Now that those supply issues have been solved, there's no real reason to be wary of them. They make an incredible product at a fantastic price.
I have two rpi4 running 0/24 for more than 4 years. Get quality SD card and you are golden. I would avoid it if you need to connect multiple USB drives, but seems like you are fine with SD only. I have no experience with pi 5 or any alternative brand
I've had an RPI3 running for 7+ years (currently running Home Assistant on it). Still uses the original SD card that shipped with it, too. These things are durable and reliable as hell, as far as I'm concerned.
I had a 2-disk mirror hooked to the USB 3 ports. I think it did >200MB/s per disk prior to mirroring and the mirror speeds were similar. It only really started dragging itself when I put disk encryption on top. I think it used to do 80-90MB/s. Exposed it via NFS and it ran it as NAS for an active Plex server for a couple of years. The Pi 4 is still alive, now on another duty. 🫠
Short answer: no
We've used a couple of different Pis and a couple of different Odroids.

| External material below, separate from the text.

-2.91, 10.0], [-1.98, -4.04, 10.48], [-7.9, -0.35, 12.59], [-1.98, -4.23, 13.1], [-3.95, -1.47, 13.1], [-3.95, -2.59, 13.61], [-1.98, -4.47, 15.71], [-3.95, -2.82, 16.22], [-1.98, -0.06, 16.22], [-1.98, -1.18, 16.73], [-7.89, -3.06, 18.91], [-1.99, -1.34, 19.34], [-3.97, -4.14, 19.29], [-3.97, -5.3, 19.72], [-2.12, -1.17, 21.95], [-3.81, -5.25, 22.24], [-2.02, -2.39, 22.09], [-1.91, -3.6, 22.18], [-3.95, -14.3, 6.56], [-5.93, -12.76, 6.96], [-7.9, -15.46, 6.92], [-3.95, -0.04, 7.3], [-5.93, -12.84, 9.52], [-7.9, -11.2, 9.96], [-5.93, -13.97, 10.0], [-5.93, -15.1, 10.48], [-3.95, -11.41, 12.59], [-5.93, -15.3, 13.1], [-7.9, -12.53, 13.1], [-7.9, -13.66, 13.61], [-5.93, -15.53, 15.71], [-7.9, -13.89, 16.22], [-5.93, -11.12, 16.22], [-5.93, -12.25, 16.73], [-3.99, -14.11, 18.85], [-5.99, -12.44, 19.27], [-7.97, -15.16, 19.32], [-7.92, -16.28, 19.83], [-5.86, -12.74, 21.79], [-7.97, -16.08, 22.41], [-6.57, -13.16, 22.66], [-7.38, -13.5, 23.54], [-7.9, -14.3, 6.56], [-9.88, -12.76, 6.96], [-3.95, -15.46, 6.92], [-7.9, -0.04, 7.3], [-9.88, -12.84, 9.52], [-3.95, -11.2, 9.96], [-9.88, -13.97, 10.0], [-9.88, -15.1, 10.48], [-7.9, -11.41, 12.59], [-9.88, -15.3, 13.1], [-3.95, -12.53, 13.1], [-3.95, -13.66, 13.61], [-9.88, -15.53, 15.71], [-3.95, -13.89, 16.22], [-9.88, -11.12, 16.22], [-9.88, -12.25, 16.73], [-8.0, -14.03, 18.84], [-9.98, -12.39, 19.34], [-3.97, -15.22, 19.37], [-3.96, -16.34, 19.89], [-10.24, -12.4, 21.95], [-11.8, -16.57, 22.51], [-10.2, -13.61, 22.16], [-10.12, -14.81, 22.32], [-4.74, -12.21, 36.33], [-8.08, -11.44, 35.98], [-10.41, -10.99, 36.64], [-5.95, -10.18, 35.47], [-10.63, -12.67, 34.43], [-5.84, -11.96, 33.54], [-8.42, -11.41, 33.52], [-3.61, -10.72, 32.89], [-8.35, -13.17, 31.61], [-3.62, -12.45, 30.93], [-6.16, -11.92, 30.94], [-9.33, -11.2, 30.25], [-5.35, -10.36, 29.0], [-9.32, -12.92, 28.28], [-3.95, -12.44, 28.34], [-7.09, -11.7, 27.54], [-3.11, -10.87, 26.45], [-6.25, -10.02, 25.63], [-9.67, -12.94, 25.68], [-4.94, -12.17, 25.08], [-5.53, -15.53, 36.33], [-8.87, -14.76, 35.98], [-11.2, -14.31, 36.64], [-6.74, -13.5, 35.47], [-11.42, -15.99, 34.43], [-6.63, -15.28, 33.54], [-9.21, -14.73, 33.52], [-4.4, -14.04, 32.89], [-9.14, -16.49, 31.61], [-4.41, -15.77, 30.93], [-6.95, -15.24, 30.94], [-10.12, -14.52, 30.25], [-6.13, -13.65, 29.02], [-10.12, -16.27, 28.28], [-4.74, -15.73, 28.35], [-7.92, -14.96, 27.71], [-3.93, -14.2,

The Odroids have been excellent and trouble free, the Pis not so much. Initially we got a Pi because we thought with the bigger community and better software support it would be easier to troubleshoot issues. Except that they have been regular problems that we haven't always been able to work around or fix. One of them got relegated to a retro game 'console' because it was more trouble than it was worth. We've had little issues with the Odroids that wasn't easily sorted.